We find ourselves in a defining moment on the timeline of Greenville. In the face of rapid growth, we can all relate to the desire to preserve our past while simultaneously building for the future. Off West Stone Avenue, tucked in the heart of Elias Earle Historic District sits a church, Earle Street Baptist. A pillar in the local community for almost 100 years, Earle Street, also known as ESBC, was recently faced with that very desire. Much like the surrounding neighborhood, the church experienced exponential growth throughout the last decade which resulted in a flourishing congregation with no room to grow.
In the summer of 2017, following years of deliberation, the church broke ground on a 14,000 square foot expansion to their education building. This decision would allow them to continue to use their existing historical site by connecting the old with the new and bringing with it accessibility for all members. We recently sat down with Denise Plumblee, ESBC’s Minister of Administration, to highlight her experience as part of the building committee, an otherwise untold story of building for the future. She explained the hardships and the joys of the building process to bring clarity for those who might someday find themselves in her shoes.
The goal was simple: to provide a new space for the community to worship, fellowship and serve for years to come. The building would provide ample classroom space for church members, an extension to their preschool wing, a new welcome center lobby and an updated church parking lot. But as a true novice in the construction industry, Plumblee recalls, “My greatest fear was can I do this? I felt ultimately responsible for the success or failure of the project.”
She went on to explain that it was the people, her project team, who were instrumental in helping her overcome those initial fears. “My advice to someone embarking on a similar project would be that you need to have a partner you can work with who will truly help you,” remarked Plumblee, “You may not be in a position where you ultimately control that, but I think finding someone that you can laugh and cry with makes the experience. Simply put, find a partner you can trust who is not going to let you down. For me, I found that partner in Mavin Construction.”

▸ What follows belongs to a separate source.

the valence edge raised as spin–orbit coupling raises r²SCAN's. The code is our DFT code, but for the channel's lattice and spin–orbit shift and the glass's ε∞, which are VASP's.", "check_against_measurements": {"summary": "This method failed its check, against internal photoemission from one group on 12 channels and photoemission from seven groups on silicon. Between channels, a change in the insulator's conduction edge over the channel's valence edge was 0.68 eV off (root mean square), where 0.5 was allowed and predicting no change gives 0.70. A change of insulator was 0.69 eV off for electrons, against 0.64, and 0.87 for holes, against 0.92. Without silica, both were about twice as far off as predicting no change. Against internal photoemission, the conduction edges of insulators other than silica lay 0.5 eV too low on silicon, on average, and 0.5 eV too high on germanium. Barriers for holes were 0.7 eV too high on average, and Al₂O₃'s and HfO₂'s on silicon 0.9 to 2.3 eV too high. Nine of the alloy channels weren't compared, SiGe among them. The channel's gap, which the barrier for electrons subtracts, is unchecked, as are the density, the permittivity and the bonds.", "properties": {}}, "caveats": ["The potential feels no long-range field, and it sets where the ions near the interface end up, and so the interface's dipole. Melting eight pairs again in r²SCAN moved their mean barriers by up to 0.7 eV, and the standard errors leave that out.", "A stack has a gap if r²SCAN gives it over 0.3 eV at its one k-point. The others are averaged in, and the mean is unsound if they are the majority.", "By our own rule, a cell is partly crystallised if its cations' strongest Bragg peak is over half a perfect crystal's. Glassy ones have 0.15 to 0.4 of it, and some lie between.", "The hybrid's gaps of these glasses can miss those of real films by about 2 eV either way. Silica's is 9.9 eV against a measured 8.9 (Afanas'ev and Stesmans, 2000)."], "this_stack": {"electron_barrier_ev": 2.251, "hole_barrier_ev": 2.283, "r2scan_gap_at_one_k_point_ev": 1.113}, "mean_of_all_stacks": {"electron_barrier_ev": 2.136, "hole_barrier_ev": 2.397, "percent_with_a_gap": 100.0}, "partly_crystallised": false, "strongest_bragg_peak_of_the_cations": 0.239, "mean_atom_of_the_channel_faces": {"bonds_to_insulator_anions": 2.5, "bonds_to_insulator_cations": 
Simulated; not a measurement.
{"formula": "Cu2CdGeTe3S", "space_group": "Cm", "property": "point defect", "of": {"defect": "Cd vacancy"}, "method": {"name": "DD-RSH-CAM supercell at one k-point, with the atoms held where r²SCAN+rVV10 left them after a search in PBEsol, and corrected for its size", "program": "VASP 6.6.1, with our DFT code for the band gap and the permittivities, and pydefect 0.10.1 for the correction", "known_error": "This sort of defect wasn't checked systematically, but donors' levels deeper than 0.1 eV were 0.4 eV from measured ones on average, and anion vacancies' 0.2 eV."}, "notes": ["Those differ slightly, which adds to the error of any difference between the runs, and can by itself fail a check.", "At a charge of 0 or above, the vacancy's holes can bond the anions around it in many ways. So further starting structures brought those anions together, or moved one towards the empty site. The most promising new structures, if any, were also relaxed in r²SCAN+rVV10, and count where it finds them clearly lower. A still lower one isn't ruled out.", "A shallow level's depth isn't the hybrid's own, since the model takes its mass and permittivity from the study in r²SCAN.", "The remaining notes are on the crystal's structure and ground state.", "The ground state's two gaps alone don't show whether spin–orbit coupling has inverted the bands.", "r²SCAN+rVV10 puts Cu's and Ag's filled d levels too high, so such a compound's gap is typically 0.6 to 1.1 eV too narrow, and can close."], "caution": "Some of these results are doubtful; see the notes after them.", "values": {"host_band_gap_eV": 0.9, "stable_charges": [0, -1, -2], "transition_levels": [{"charges": "0/-1", "above_valence_band_eV": 0.03, "below_conduction_band_eV": 0.87, "kind": "shallow acceptor"}, {"charges": "-1/-2", "above_valence_band_eV": 0.11, "below_conduction_band_eV": 0.79, "kind": "shallow acceptor"}]}, "structure": {"cell": {"a": 8.445, "b": 8.477, "c": 7.086, "beta": 125.56}, "sites": [["Cu", "4b", 0, 0.2242, 0], ["Cd", "2a", 0.4713, 0, 0.4572], ["Ge", "2a", 0.0076, 0, 0.4664], ["Te", "2a", 0.6253, 0, 0.1921], ["Te", "4b", 0.1309, 0.2377, 0.7524], ["S", "2a", 0.0962, 0, 0.2144]], "relaxed_in": "r²SCAN+rVV10", "starting_structure": "a calculated one from the Open Quantum Materials Database"}, "ground_state": {"method": "r²SCAN+rVV10", "program": "our DFT code", "energy_above_hull_meV_per_atom": 34, "magnetic_order": "none"}, "notes_on_the_results": {"notes": ["Charges from +2 to −2 were calculated, in a supercell of 48 atoms whose images lie 11.0 Å apart. There, at one mean-value k-point, away from Γ, VASP relaxed 15 defect structures with PBEsol, and then, with r²SCAN+rVV10, the best at each charge that the defect held. A relaxation stops, often at its first step in the second functional, once it is predicted to gain under 4 meV more in the first or 8 meV in the second, and that gain is counted. One that runs out of steps may have up to 50 meV left. The size correction (after Kumagai and Oba) uses a static permittivity of 12.4 to 13.9 by axis, from our DFT code's perturbation theory with r²SCAN. That functional gives this crystal a direct gap of only 0.28 eV, so the permittivity is a rough one, from a coarse k-mesh that avoids the points of high symmetry.", "VASP then ran DD-RSH-CAM on two of the defect's structures and on the perfect cell, with the atoms held. Those are the states that were stable in r²SCAN or might become so, and the hybrid hasn't tested any other charge. The valence-band top is the perfect cell's highest level, moved by r²SCAN's step from its k-point to the true top, and the gap of 0.9 eV is DD-RSH-CAM's by our DFT code. These values leave out spin–orbit coupling, which narrows the ground state's gap by 0.08 eV. DD-RSH-CAM's share of exact exchange falls from 100% at short range to 8% at long range, which is the inverse of the crystal's electronic permittivity, and is half way between at 0.4 Å. In our tests DD-RSH-CAM gives Cu₂O its measured gap, but makes those of CuCl, CuBr and CuI 0.5 to 0.8 eV too wide.", "As the Fermi level rises through the gap, the defect's charge goes from 0 to −1, then −2. (0/−1) is shallow: no deeper state of its hole was found, and a hydrogen-like model with a calculated band mass of 0.34 free-electron masses binds it by roughly 0.026 eV. (−1/−2) is shallow: no deeper state of its hole was found, and a hydrogen-like model with a calculated band mass of 0.34 free-electron masses binds it by roughly 0.11 eV. No positive state was found to be stable in the gap.", "Counting from the valence-band top, the study from r²SCAN+rVV10's energies, in HSE06's gap of 0.8 eV, has (0/−1) shallow, about 0.026 eV from the valence-band top by a hydrogen-like model; (−1/−2) shallow, about 0.11 eV from the valence-band top by a hydrogen-like model.", "At a charge of −2, its nearest S (at first 2.58 Å away) moves about 0.05 Å inwards, and its 3 nearest Te (at first 2.80 to 2.84 Å away) move about 0.3 Å inwards.", "In DD-RSH-CAM some of the charge is in a band at a charge of −1, so that state is left out.", "These further numbers aren't settled. A state at a charge of −1 isn't counted, since some of the charge is in a band. If it is counted, then by DD-RSH-CAM's own states, at −1 and −2, (−1/−2) lies 0.37 eV above the valence-band top. The energy of so spread a hole depends on the cell. At its one k-point, the perfect crystal's highest filled level lies 0.20 eV below the valence-band top, and the hole gains up to 0.14 eV by exchange with itself."]}, "run_times": {"this_property": ["Our DFT code, r²SCAN DFPT permittivity and Born charges with their ground state (8 atoms, 200 k-points, further k-points of its own for the field's response): 2.9 min on 16 vCPUs (AMD EPYC).", "Our DFT code, RPA@r²SCAN dielectric matrix at one q-point with its ground state (8 atoms, 4 k-points, 861 empty bands, 150 eV screening cutoff): 17 s on 16 vCPUs (AMD EPYC).", "Our DFT code, DD-RSH-CAM single point, 2 runs (8 atoms, 75 k-points): 70 s to 2.0 min each on 16 vCPUs.", "Our DFT code, DD-RSH-CAM's screened stand-in single point with band energies (8 atoms, 75 k-points, bands at 3 k-points): 2.1 min on 16 vCPUs (AMD EPYC).", "Our DFT code, r²SCAN single point, 2 runs (8 atoms): 8 s (48 k-points) and 20 s (200 k-points) on 4 vCPUs (AMD EPYC).", "Our DFT code, r²SCAN single point with band energies (8 atoms, 120 k-points, bands at 172 k-points): 15 s on 16 vCPUs (AMD EPYC).", "Our DFT code, r²SCAN single point with band energies, 2 runs (8 atoms): 13 s (120 k-points, bands at 10 k-points) and 16 s (100 k-points, bands at 4 k-points) on 4 vCPUs.", "Our DFT code, HSE06 single point with band energies, 2 runs (8 atoms, 75 k-points): 62 s (bands at 3 k-points) and 2.4 min (bands at 5 k-points) on 16 vCPUs.", "Our DFT code, HSE06 single point (8 atoms, 75 k-points): 70 s on 16 vCPUs (AMD EPYC).", "Our DFT code, r²SCAN DFPT permittivity and Born charges with their ground state (8 atoms, 45 k-points): 10 min on 4 vCPUs (Intel Xeon 6975P-C).", "Our DFT code, r²SCAN DFPT Γ-point phonons with their ground state (8 atoms, 45 k-points): 47 min on 4 vCPUs (Intel Xeon 6975P-C).", "pydefect, finite-size charge corrections, 9 runs: 2 to 3 s each on 4 vCPUs, summing to 19 s.", "Its runs, timed or not, include those on the perfect crystal, and the semilocal search for the defect's structures."]}}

As we walked along the hallways of the three – story addition, Plumblee paused often to recount stories from the build. “The ability of our team to work through unpredictable challenges amazed me. We were dealing with a sanctuary that was built in 1922 and the education building circa 1950, both of which we were integrating into the current addition. We didn’t know in some cases what was behind the wall or under the ground.” Despite the unique challenges their campus presented, the church continues to see their rich history as something to be proud of. On the third floor a large timeline installation fills the hall, with hundreds of photos and artifacts donated by the congregation. It serves as a celebration of the past while leaving room to expand in the future. “I am truly proud of the building. It is part of my legacy here at the church,” says Plumblee, “Long after we are gone, this building will still be here. I’m hoping that 100 years from now someone will look back and be thankful we did this project.”
As our city continues to renovate, restore and expand, it is critical to remember where we came from and reflect on the lessons learned along the way. Greenville has an opportunity to differentiate itself by valuing strategic growth, with an emphasis on preserving the past and preparing our communities for the future. Earle Street Baptist continues to be a prime example of just that.